WHAT THE TASK REQUIRES:
From first line to last, give the material again unchanged.
------ COLLECTED MATERIAL
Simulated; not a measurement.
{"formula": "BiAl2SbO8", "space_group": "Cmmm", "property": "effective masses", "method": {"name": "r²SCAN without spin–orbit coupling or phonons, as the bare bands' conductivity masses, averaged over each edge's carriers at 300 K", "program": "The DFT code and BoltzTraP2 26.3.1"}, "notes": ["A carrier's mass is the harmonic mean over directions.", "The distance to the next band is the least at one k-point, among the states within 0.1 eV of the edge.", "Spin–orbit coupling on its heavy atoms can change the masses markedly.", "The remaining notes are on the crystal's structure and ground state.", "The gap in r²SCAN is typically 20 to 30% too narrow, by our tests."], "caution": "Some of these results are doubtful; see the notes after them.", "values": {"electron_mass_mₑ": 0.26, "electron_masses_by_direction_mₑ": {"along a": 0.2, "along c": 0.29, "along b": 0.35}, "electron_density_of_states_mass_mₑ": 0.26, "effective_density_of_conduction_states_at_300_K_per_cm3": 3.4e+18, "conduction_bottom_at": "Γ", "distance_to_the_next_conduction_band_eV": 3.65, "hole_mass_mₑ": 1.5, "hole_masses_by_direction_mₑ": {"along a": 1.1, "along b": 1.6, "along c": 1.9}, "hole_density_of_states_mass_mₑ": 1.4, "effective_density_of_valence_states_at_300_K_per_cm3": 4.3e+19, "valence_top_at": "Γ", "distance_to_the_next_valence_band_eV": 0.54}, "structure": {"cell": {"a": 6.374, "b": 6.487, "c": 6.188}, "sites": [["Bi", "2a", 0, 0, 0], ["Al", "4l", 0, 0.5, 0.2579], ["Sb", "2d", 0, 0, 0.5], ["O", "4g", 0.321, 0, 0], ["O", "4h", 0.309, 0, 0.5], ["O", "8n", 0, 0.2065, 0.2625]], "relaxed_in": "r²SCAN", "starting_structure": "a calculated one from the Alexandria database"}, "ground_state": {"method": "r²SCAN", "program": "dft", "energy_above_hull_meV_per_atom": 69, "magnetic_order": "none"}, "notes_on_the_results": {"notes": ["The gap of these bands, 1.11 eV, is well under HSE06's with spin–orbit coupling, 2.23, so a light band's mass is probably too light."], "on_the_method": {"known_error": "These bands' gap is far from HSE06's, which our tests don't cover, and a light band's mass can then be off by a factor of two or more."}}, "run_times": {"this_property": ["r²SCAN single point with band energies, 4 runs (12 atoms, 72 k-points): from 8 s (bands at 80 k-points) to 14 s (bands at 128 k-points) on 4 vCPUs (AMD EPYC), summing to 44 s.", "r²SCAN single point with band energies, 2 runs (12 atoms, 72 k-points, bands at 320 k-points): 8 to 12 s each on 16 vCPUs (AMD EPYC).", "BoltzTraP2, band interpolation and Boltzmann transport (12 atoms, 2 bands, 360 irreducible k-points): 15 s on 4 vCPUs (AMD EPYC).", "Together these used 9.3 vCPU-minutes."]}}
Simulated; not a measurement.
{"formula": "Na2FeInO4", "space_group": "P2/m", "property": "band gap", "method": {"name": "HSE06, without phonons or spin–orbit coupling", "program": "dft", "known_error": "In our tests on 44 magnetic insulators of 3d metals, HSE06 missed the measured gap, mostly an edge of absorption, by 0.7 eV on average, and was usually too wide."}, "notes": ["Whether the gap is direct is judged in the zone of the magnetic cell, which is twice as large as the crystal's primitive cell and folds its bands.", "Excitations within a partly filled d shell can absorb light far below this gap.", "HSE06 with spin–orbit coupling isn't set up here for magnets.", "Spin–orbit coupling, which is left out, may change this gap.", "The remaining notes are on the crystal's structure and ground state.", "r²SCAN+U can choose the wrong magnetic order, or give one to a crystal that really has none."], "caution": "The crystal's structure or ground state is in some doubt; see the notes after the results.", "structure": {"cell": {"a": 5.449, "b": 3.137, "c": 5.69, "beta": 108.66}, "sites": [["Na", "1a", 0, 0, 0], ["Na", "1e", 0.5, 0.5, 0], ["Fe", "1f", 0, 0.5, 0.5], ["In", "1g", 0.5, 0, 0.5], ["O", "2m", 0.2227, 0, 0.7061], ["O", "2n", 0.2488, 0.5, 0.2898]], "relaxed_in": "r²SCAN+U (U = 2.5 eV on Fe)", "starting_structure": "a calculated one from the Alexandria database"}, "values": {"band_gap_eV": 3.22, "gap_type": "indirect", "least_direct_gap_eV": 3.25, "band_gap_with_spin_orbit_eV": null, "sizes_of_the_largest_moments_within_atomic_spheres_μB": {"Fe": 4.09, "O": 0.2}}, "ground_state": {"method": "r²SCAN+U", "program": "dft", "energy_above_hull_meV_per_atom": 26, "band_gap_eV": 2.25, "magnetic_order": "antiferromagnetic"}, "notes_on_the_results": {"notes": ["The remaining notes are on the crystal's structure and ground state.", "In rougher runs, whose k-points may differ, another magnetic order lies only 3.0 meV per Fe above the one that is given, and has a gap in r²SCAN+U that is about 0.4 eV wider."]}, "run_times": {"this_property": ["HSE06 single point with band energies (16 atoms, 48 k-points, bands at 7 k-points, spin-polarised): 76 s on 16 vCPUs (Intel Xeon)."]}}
------------
RESPONSE TO THIS TASK:
Simulated; not a measurement.
{"formula": "BiAl2SbO8", "space_group": "Cmmm", "property": "effective masses", "method": {"name": "r²SCAN without spin–orbit coupling or phonons, as the bare bands' conductivity masses, averaged over each edge's carriers at 300 K", "program": "The DFT code and BoltzTraP2 26.3.1"}, "notes": ["A carrier's mass is the harmonic mean over directions.", "The distance to the next band is the least at one k-point, among the states within 0.1 eV of the edge.", "Spin–orbit coupling on its heavy atoms can change the masses markedly.", "The remaining notes are on the crystal's structure and ground state.", "The gap in r²SCAN is typically 20 to 30% too narrow, by our tests."], "caution": "Some of these results are doubtful; see the notes after them.", "values": {"electron_mass_mₑ": 0.26, "electron_masses_by_direction_mₑ": {"along a": 0.2, "along c": 0.29, "along b": 0.35}, "electron_density_of_states_mass_mₑ": 0.26, "effective_density_of_conduction_states_at_300_K_per_cm3": 3.4e+18, "conduction_bottom_at": "Γ", "distance_to_the_next_conduction_band_eV": 3.65, "hole_mass_mₑ": 1.5, "hole_masses_by_direction_mₑ": {"along a": 1.1, "along b": 1.6, "along c": 1.9}, "hole_density_of_states_mass_mₑ": 1.4, "effective_density_of_valence_states_at_300_K_per_cm3": 4.3e+19, "valence_top_at": "Γ", "distance_to_the_next_valence_band_eV": 0.54}, "structure": {"cell": {"a": 6.374, "b": 6.487, "c": 6.188}, "sites": [["Bi", "2a", 0, 0, 0], ["Al", "4l", 0, 0.5, 0.2579], ["Sb", "2d", 0, 0, 0.5], ["O", "4g", 0.321, 0, 0], ["O", "4h", 0.309, 0, 0.5], ["O", "8n", 0, 0.2065, 0.2625]], "relaxed_in": "r²SCAN", "starting_structure": "a calculated one from the Alexandria database"}, "ground_state": {"method": "r²SCAN", "program": "dft", "energy_above_hull_meV_per_atom": 69, "magnetic_order": "none"}, "notes_on_the_results": {"notes": ["The gap of these bands, 1.11 eV, is well under HSE06's with spin–orbit coupling, 2.23, so a light band's mass is probably too light."], "on_the_method": {"known_error": "These bands' gap is far from HSE06's, which our tests don't cover, and a light band's mass can then be off by a factor of two or more."}}, "run_times": {"this_property": ["r²SCAN single point with band energies, 4 runs (12 atoms, 72 k-points): from 8 s (bands at 80 k-points) to 14 s (bands at 128 k-points) on 4 vCPUs (AMD EPYC), summing to 44 s.", "r²SCAN single point with band energies, 2 runs (12 atoms, 72 k-points, bands at 320 k-points): 8 to 12 s each on 16 vCPUs (AMD EPYC).", "BoltzTraP2, band interpolation and Boltzmann transport (12 atoms, 2 bands, 360 irreducible k-points): 15 s on 4 vCPUs (AMD EPYC).", "Together these used 9.3 vCPU-minutes."]}}
Simulated; not a measurement.
{"formula": "Na2FeInO4", "space_group": "P2/m", "property": "band gap", "method": {"name": "HSE06, without phonons or spin–orbit coupling", "program": "dft", "known_error": "In our tests on 44 magnetic insulators of 3d metals, HSE06 missed the measured gap, mostly an edge of absorption, by 0.7 eV on average, and was usually too wide."}, "notes": ["Whether the gap is direct is judged in the zone of the magnetic cell, which is twice as large as the crystal's primitive cell and folds its bands.", "Excitations within a partly filled d shell can absorb light far below this gap.", "HSE06 with spin–orbit coupling isn't set up here for magnets.", "Spin–orbit coupling, which is left out, may change this gap.", "The remaining notes are on the crystal's structure and ground state.", "r²SCAN+U can choose the wrong magnetic order, or give one to a crystal that really has none."], "caution": "The crystal's structure or ground state is in some doubt; see the notes after the results.", "structure": {"cell": {"a": 5.449, "b": 3.137, "c": 5.69, "beta": 108.66}, "sites": [["Na", "1a", 0, 0, 0], ["Na", "1e", 0.5, 0.5, 0], ["Fe", "1f", 0, 0.5, 0.5], ["In", "1g", 0.5, 0, 0.5], ["O", "2m", 0.2227, 0, 0.7061], ["O", "2n", 0.2488, 0.5, 0.2898]], "relaxed_in": "r²SCAN+U (U = 2.5 eV on Fe)", "starting_structure": "a calculated one from the Alexandria database"}, "values": {"band_gap_eV": 3.22, "gap_type": "indirect", "least_direct_gap_eV": 3.25, "band_gap_with_spin_orbit_eV": null, "sizes_of_the_largest_moments_within_atomic_spheres_μB": {"Fe": 4.09, "O": 0.2}}, "ground_state": {"method": "r²SCAN+U", "program": "dft", "energy_above_hull_meV_per_atom": 26, "band_gap_eV": 2.25, "magnetic_order": "antiferromagnetic"}, "notes_on_the_results": {"notes": ["The remaining notes are on the crystal's structure and ground state.", "In rougher runs, whose k-points may differ, another magnetic order lies only 3.0 meV per Fe above the one that is given, and has a gap in r²SCAN+U that is about 0.4 eV wider."]}, "run_times": {"this_property": ["HSE06 single point with band energies (16 atoms, 48 k-points, bands at 7 k-points, spin-polarised): 76 s on 16 vCPUs (Intel Xeon)."]}}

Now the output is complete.